Exercises to complete
(1) List the five chemicals that make up the electroless nickel plating solution in the excerpt on plating titanium alloy, giving the amount stated for each one.
(2) According to the excerpt on plating titanium alloy, at what temperature and for how long is the heat treatment carried out?

Extract provided
Despite few drawbacks, autocatalytic nickel plating is evolving as an increasingly popular plating choice due to its superior properties, consistency and reliability. The coatings can be further tailor designed with the composition and structure, to offer smart and adaptive solutions for a wide range of applications. Surface morphology of typical Ni-P is shown in Figure 1.

Sharma and Bhojaraj [4] described a process based on immersion zinc/ electroless nickel on titanium alloy Ti6Al4V:

1. Solvent degreasing in methyl ethyl ketone for 5–10 minutes.
2. Descaling in a solution containing 500 g/L sodium hydroxide and 100 g/L copper sulphate, 1–2 g/L at 90 ºC for 15–20 minutes followed by water rinsing.
3. Acid pickling in a solution of 275 ml/L of 70 % nitric acid and 225 ml/L of 40 % hydrofluoric acid for 20–30 seconds.
4. Immersion zincating in a solution containing sodium dichromate: 100 g/L, hydrofluoric acid (40 %): 65 ml/L, zinc sulphate: 12 g/L, operating at pH: 2.0 ± 0.2; 90–95 °C, for 3–4 minutes. Water rinsing.
5. Stripping the first zincating layer as obtained in the previous step by immersion in acid pickling solution as formulated in step 3 for 45–60 seconds. Water rinse.
6. Re-zincating as in step 4 for 5–6 minutes. Water rinse.
7. Electroless nickel plating in nickel sulphate: 30 g/L, sodium hypophosphite: 10 g/L, sodium citrate: 12.5 g/L, sodium acetate: 5.0 g/L and thiourea: 1 mg/L; operating at pH: 4.5–5.0, 90–98 °C for 75–90 minutes (coating thickness 35 ± 5 µm). Continuous job agitation and solution filtration was carried out throughout the plating process. Water rinse
8. Heat treatment at 150 ºC for 1 hour.

Gold plating

Gold plating is an extremely important process for engineering applications due to its extreme stability and other unique features that ensures high reliability in adverse environmental conditions. Following are some of the important industrial applications of gold plating.

• To improve the aesthetics and durability due to its outstanding resistance to atmospheric corrosion.

Extracted data
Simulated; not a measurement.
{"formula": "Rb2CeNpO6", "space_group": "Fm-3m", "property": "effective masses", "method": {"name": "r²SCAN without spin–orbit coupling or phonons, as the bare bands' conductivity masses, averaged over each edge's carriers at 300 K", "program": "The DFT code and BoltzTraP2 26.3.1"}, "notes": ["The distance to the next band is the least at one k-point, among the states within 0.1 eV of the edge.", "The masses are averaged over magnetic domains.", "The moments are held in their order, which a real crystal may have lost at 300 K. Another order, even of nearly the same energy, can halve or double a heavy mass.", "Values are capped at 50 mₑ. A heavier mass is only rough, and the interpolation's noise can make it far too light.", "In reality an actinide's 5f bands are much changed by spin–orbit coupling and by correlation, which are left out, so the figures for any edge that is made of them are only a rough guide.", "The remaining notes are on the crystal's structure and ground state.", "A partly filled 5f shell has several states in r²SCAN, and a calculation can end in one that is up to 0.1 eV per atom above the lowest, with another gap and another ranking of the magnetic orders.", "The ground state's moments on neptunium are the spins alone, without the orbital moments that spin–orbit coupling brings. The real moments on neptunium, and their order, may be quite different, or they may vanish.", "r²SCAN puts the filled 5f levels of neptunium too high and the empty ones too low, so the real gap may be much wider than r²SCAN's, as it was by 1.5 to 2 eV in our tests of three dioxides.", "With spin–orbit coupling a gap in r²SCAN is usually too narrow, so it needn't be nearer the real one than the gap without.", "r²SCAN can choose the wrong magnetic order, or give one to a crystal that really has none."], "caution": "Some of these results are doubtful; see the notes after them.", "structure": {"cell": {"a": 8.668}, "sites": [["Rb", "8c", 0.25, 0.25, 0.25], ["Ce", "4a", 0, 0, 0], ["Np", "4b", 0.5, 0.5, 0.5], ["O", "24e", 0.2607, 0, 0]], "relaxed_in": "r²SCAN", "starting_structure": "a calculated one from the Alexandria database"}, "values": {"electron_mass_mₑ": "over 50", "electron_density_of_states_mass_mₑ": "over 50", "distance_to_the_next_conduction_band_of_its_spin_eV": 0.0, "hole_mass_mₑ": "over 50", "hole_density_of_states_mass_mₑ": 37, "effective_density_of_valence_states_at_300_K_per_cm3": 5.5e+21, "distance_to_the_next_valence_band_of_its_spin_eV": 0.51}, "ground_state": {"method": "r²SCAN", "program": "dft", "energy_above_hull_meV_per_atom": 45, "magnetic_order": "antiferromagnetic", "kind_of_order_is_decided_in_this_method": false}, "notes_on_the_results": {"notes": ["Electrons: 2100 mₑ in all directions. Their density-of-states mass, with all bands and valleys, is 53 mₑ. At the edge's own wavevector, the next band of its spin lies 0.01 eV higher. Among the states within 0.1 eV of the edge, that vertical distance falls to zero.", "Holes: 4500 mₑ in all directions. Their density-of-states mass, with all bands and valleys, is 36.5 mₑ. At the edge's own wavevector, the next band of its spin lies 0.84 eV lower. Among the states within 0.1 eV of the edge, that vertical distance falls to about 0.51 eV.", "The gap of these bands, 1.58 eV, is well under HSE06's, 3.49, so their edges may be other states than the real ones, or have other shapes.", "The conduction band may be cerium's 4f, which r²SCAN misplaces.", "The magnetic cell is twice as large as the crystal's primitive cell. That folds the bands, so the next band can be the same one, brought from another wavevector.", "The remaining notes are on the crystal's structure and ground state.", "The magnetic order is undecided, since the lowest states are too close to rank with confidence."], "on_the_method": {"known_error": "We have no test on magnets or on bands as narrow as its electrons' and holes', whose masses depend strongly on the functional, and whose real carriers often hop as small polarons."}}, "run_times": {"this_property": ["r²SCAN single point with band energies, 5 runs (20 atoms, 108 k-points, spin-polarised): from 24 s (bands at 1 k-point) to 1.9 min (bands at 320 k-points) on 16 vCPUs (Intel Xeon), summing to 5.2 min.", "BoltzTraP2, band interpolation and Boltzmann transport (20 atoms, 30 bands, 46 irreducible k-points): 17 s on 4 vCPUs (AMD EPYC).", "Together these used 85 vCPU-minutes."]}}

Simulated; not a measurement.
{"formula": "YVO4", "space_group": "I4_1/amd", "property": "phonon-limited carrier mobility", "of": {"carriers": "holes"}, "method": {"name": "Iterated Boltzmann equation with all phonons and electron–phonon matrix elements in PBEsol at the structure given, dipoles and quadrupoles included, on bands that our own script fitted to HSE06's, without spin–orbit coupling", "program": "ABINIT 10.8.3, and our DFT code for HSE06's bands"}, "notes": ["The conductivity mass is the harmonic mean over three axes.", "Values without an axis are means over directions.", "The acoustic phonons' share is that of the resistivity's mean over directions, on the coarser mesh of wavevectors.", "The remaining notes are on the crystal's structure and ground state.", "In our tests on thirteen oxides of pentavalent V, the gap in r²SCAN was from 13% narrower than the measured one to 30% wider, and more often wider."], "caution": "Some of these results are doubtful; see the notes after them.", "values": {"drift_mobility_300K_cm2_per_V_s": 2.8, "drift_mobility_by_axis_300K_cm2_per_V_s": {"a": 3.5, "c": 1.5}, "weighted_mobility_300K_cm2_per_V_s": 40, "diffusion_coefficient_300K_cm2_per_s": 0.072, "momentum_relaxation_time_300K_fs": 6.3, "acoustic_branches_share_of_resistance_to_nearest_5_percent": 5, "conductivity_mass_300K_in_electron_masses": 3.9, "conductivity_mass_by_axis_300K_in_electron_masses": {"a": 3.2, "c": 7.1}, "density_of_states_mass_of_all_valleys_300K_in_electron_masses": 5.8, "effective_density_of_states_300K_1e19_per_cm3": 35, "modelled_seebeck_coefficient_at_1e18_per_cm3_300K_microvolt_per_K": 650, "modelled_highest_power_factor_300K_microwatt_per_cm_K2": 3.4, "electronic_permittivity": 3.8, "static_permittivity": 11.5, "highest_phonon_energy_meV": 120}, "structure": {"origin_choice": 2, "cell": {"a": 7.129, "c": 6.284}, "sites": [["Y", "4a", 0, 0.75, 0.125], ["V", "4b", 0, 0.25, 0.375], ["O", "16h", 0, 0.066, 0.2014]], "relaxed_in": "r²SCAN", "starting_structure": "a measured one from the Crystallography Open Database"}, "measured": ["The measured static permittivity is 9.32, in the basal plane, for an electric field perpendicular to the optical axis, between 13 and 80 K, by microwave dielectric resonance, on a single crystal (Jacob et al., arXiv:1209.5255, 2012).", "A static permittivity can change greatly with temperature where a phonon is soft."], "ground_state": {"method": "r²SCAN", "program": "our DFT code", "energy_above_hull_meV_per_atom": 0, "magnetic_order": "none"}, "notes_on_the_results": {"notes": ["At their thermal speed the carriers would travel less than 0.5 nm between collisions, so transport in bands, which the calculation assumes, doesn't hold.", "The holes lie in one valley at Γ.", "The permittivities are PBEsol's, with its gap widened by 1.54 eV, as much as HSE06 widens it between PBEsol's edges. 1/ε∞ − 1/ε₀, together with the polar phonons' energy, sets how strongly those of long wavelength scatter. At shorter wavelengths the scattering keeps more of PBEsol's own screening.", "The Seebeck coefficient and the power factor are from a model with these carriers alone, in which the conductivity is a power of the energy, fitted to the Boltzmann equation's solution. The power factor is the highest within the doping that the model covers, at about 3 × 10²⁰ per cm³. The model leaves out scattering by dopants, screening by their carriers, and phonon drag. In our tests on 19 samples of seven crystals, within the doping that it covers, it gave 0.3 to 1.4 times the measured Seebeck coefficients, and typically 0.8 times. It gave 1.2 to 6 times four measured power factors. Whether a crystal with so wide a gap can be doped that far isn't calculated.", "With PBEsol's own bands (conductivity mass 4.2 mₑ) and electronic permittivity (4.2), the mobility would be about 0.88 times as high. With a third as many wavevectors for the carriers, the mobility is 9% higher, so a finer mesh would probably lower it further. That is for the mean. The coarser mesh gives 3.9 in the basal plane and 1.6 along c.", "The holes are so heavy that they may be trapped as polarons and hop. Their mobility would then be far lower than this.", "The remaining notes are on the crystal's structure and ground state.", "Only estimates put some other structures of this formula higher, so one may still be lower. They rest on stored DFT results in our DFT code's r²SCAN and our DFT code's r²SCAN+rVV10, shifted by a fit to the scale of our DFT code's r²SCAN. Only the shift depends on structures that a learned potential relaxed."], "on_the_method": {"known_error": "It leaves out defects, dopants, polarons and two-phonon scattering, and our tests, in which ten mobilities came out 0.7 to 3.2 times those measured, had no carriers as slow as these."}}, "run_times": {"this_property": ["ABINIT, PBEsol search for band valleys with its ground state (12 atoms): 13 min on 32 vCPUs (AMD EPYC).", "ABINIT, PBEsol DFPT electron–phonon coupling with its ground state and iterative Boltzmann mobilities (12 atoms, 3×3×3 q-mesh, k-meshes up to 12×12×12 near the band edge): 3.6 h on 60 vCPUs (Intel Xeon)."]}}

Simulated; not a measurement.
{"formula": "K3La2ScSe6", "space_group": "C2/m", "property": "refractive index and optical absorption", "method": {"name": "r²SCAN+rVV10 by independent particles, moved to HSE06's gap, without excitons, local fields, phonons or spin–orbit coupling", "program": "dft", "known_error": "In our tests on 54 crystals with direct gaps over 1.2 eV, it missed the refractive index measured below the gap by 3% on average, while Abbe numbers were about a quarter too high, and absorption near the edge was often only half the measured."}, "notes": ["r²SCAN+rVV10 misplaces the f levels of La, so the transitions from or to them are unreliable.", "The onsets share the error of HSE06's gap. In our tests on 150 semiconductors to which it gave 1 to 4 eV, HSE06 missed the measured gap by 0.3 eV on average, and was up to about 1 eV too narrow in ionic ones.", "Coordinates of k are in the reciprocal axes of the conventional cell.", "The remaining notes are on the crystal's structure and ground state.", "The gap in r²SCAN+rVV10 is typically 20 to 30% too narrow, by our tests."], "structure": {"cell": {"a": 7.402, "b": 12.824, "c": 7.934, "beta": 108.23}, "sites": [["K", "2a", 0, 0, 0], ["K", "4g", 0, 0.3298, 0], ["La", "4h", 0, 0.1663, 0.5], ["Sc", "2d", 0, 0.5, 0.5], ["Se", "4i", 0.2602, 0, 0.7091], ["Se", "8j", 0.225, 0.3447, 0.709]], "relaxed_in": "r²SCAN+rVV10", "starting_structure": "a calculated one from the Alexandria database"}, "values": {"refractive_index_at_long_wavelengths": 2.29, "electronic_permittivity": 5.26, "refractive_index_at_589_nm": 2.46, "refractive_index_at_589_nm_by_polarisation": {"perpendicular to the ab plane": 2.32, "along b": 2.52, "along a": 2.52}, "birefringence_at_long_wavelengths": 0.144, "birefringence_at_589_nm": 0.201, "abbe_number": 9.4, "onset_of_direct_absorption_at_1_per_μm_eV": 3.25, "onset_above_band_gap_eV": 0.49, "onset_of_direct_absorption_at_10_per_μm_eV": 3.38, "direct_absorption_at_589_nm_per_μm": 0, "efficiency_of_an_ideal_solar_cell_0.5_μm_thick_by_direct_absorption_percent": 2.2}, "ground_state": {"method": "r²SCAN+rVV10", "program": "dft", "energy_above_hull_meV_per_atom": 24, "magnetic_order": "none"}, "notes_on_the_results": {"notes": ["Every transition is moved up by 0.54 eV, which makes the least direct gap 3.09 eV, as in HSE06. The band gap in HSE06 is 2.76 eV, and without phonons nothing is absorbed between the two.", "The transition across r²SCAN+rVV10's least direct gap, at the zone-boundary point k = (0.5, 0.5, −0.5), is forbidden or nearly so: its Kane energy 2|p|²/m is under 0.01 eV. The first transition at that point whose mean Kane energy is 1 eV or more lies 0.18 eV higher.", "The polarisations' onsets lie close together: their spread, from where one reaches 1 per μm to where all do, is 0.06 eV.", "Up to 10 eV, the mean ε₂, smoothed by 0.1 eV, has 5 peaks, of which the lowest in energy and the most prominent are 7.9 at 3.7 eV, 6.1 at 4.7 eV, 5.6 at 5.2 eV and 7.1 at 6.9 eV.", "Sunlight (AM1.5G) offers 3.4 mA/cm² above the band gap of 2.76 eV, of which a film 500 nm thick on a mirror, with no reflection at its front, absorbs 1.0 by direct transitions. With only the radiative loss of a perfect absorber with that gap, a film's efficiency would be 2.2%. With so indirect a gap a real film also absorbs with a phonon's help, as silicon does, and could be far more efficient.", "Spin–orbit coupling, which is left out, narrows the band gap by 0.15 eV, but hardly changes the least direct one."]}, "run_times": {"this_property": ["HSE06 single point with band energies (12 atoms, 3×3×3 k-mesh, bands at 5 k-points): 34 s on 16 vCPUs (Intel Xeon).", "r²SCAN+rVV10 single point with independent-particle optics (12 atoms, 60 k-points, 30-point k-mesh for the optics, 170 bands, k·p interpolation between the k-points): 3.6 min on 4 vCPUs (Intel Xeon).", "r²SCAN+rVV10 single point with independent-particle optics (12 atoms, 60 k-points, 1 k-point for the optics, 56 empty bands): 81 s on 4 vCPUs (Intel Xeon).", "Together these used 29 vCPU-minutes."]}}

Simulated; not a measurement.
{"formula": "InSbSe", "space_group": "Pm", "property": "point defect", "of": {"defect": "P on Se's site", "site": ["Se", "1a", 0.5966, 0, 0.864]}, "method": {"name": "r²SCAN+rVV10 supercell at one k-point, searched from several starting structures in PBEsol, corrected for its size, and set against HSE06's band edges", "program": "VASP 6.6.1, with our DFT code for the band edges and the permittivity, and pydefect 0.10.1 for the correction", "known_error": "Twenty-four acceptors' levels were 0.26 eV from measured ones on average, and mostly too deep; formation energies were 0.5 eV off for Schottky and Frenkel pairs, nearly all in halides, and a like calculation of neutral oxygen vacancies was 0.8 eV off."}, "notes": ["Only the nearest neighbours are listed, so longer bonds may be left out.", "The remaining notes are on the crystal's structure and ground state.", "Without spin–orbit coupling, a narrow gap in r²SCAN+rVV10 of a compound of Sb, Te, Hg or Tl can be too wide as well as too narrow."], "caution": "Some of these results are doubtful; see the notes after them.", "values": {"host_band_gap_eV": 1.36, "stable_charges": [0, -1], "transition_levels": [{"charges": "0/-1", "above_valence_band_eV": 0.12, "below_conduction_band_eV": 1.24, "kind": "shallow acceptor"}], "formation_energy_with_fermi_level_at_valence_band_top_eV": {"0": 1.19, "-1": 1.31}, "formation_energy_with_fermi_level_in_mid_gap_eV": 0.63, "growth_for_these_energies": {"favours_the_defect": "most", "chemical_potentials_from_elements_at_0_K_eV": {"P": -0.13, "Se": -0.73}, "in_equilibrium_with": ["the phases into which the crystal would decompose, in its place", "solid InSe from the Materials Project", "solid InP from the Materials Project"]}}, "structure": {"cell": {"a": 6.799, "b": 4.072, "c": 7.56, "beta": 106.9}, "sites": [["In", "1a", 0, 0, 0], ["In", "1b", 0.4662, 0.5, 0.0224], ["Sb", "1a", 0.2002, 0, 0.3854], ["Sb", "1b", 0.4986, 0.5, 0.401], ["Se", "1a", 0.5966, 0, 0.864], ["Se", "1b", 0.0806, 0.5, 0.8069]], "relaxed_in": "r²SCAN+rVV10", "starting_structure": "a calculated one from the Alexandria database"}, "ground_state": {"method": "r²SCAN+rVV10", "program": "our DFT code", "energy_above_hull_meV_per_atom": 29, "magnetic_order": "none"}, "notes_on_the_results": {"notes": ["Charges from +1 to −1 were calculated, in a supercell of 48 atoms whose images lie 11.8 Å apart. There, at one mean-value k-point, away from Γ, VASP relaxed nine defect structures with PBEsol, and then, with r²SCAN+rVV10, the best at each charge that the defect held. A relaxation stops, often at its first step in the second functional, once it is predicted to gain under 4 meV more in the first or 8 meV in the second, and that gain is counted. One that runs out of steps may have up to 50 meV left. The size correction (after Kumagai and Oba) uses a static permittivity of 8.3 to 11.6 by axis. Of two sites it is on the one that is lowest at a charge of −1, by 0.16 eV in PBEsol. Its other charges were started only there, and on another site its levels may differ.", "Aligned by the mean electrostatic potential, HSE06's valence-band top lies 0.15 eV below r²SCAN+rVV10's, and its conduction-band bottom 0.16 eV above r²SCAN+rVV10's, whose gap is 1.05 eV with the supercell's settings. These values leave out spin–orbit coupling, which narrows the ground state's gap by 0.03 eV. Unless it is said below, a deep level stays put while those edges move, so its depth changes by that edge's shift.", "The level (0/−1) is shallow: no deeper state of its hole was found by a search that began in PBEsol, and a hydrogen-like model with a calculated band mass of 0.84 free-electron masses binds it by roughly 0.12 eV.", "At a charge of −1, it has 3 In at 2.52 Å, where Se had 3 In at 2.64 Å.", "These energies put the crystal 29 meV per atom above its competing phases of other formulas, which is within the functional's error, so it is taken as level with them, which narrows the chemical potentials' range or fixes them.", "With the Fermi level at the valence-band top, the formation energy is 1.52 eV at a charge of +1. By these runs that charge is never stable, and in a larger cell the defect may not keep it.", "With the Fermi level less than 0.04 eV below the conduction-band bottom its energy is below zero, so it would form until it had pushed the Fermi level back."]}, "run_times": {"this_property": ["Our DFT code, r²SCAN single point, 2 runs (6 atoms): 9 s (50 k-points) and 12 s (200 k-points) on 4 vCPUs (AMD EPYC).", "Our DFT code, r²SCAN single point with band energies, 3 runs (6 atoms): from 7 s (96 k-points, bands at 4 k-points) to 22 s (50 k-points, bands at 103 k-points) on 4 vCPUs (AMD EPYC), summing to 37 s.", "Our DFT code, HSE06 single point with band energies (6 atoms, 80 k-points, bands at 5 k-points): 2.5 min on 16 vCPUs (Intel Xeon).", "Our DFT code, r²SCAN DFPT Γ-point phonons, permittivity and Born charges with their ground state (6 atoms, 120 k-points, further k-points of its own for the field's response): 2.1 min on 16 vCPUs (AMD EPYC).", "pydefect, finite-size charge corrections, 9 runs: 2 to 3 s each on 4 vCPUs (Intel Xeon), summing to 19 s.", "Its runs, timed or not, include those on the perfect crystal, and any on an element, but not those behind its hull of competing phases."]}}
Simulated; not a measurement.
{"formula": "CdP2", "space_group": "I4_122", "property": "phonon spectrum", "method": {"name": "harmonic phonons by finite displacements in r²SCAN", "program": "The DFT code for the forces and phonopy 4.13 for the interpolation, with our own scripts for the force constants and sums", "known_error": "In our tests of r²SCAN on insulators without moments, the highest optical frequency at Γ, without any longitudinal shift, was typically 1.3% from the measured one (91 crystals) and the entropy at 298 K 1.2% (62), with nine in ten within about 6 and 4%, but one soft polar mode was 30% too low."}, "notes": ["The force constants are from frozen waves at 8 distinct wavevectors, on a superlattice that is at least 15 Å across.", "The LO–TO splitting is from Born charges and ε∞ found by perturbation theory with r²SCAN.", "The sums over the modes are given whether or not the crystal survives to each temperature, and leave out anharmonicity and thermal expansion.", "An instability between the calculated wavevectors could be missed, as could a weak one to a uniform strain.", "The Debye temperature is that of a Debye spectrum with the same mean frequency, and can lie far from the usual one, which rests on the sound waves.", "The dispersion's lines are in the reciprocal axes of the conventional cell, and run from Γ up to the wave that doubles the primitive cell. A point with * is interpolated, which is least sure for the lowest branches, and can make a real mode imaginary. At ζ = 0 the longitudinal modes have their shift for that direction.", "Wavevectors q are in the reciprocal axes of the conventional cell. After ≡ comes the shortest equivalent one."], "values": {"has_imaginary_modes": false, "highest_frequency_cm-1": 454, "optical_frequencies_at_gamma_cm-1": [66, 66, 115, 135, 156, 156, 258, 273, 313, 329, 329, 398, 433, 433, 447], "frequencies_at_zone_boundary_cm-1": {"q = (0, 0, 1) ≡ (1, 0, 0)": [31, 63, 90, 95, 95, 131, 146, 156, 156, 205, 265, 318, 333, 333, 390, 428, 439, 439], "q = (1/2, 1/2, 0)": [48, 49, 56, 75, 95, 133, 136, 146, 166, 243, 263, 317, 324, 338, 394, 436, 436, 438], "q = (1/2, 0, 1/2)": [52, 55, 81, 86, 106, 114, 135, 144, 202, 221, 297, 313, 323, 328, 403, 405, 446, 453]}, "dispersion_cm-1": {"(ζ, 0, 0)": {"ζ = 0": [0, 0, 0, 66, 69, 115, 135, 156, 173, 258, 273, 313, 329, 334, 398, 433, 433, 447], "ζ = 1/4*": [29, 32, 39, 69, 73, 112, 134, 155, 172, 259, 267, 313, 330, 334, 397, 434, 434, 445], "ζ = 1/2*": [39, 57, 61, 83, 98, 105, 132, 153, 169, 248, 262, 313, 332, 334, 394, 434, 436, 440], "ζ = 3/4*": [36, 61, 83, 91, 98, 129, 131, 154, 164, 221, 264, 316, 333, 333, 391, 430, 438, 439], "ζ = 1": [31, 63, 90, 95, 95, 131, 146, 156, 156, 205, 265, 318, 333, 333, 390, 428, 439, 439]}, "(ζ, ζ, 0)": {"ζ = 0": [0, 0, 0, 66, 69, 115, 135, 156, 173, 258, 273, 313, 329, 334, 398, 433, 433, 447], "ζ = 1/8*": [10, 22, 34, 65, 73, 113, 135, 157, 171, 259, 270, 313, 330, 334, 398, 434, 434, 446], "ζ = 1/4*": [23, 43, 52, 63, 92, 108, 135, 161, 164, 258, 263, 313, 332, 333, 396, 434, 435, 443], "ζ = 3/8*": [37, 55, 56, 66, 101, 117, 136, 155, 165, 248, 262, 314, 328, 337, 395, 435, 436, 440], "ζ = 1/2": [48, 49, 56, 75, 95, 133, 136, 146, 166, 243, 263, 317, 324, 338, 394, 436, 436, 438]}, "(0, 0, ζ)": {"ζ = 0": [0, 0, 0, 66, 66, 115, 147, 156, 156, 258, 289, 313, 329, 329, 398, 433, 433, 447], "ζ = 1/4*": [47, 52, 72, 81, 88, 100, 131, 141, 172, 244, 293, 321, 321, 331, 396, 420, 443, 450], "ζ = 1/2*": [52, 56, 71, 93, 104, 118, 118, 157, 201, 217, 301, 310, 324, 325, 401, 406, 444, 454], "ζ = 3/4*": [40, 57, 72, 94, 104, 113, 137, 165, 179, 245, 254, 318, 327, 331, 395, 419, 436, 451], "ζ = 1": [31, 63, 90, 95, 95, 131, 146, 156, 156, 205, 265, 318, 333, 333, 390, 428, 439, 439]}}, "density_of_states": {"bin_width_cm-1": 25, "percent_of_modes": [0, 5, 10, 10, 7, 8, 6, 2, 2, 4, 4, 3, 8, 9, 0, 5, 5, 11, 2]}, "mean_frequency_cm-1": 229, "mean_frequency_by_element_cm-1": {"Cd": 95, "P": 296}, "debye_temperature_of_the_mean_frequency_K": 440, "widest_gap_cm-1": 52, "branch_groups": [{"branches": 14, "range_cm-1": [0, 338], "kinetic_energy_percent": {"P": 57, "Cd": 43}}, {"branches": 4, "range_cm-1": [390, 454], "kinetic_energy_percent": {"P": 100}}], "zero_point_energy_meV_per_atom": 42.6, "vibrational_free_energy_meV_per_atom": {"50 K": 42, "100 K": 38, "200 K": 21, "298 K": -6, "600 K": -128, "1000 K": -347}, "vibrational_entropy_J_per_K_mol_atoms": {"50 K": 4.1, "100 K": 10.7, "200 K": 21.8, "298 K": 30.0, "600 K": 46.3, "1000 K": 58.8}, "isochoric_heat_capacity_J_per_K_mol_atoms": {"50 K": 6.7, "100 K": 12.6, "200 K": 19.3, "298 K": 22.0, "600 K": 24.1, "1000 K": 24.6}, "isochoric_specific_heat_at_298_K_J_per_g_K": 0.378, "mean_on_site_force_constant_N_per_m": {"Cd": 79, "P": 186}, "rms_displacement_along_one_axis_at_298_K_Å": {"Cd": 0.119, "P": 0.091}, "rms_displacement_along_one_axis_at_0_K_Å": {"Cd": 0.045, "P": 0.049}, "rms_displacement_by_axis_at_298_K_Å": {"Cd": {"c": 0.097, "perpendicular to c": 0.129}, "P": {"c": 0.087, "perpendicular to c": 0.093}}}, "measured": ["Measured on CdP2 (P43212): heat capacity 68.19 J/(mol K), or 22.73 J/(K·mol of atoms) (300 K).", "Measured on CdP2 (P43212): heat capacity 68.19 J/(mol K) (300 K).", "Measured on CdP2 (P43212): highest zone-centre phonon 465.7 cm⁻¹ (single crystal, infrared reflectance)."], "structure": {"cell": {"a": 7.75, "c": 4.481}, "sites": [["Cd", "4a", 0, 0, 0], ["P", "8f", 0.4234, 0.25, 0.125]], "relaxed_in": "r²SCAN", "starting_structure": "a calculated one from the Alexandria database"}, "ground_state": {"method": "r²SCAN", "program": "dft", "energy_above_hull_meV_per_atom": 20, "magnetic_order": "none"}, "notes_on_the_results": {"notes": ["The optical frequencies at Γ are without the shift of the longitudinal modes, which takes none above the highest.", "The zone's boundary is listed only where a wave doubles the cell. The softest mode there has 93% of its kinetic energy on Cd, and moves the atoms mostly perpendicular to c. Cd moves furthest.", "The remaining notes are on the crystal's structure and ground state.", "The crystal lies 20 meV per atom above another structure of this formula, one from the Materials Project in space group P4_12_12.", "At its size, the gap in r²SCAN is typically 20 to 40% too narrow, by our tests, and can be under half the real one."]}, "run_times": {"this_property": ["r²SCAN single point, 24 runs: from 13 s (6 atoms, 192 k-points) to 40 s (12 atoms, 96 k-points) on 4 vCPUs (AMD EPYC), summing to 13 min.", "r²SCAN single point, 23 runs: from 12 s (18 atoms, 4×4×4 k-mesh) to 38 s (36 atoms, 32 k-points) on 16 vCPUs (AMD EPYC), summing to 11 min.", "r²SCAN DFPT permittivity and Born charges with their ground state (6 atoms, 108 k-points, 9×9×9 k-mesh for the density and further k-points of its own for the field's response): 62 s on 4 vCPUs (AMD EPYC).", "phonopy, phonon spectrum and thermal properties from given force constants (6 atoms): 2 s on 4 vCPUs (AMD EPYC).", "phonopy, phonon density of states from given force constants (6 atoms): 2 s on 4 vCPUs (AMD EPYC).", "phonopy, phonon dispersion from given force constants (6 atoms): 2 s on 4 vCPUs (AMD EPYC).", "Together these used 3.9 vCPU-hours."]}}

Responses
(1)
- Nickel sulphate: 30 g/L
- Sodium hypophosphite: 10 g/L
- Sodium citrate: 12.5 g/L
- Sodium acetate: 5.0 g/L
- Thiourea: 1 mg/L

(2) The heat treatment is carried out at 150 ºC for 1 hour.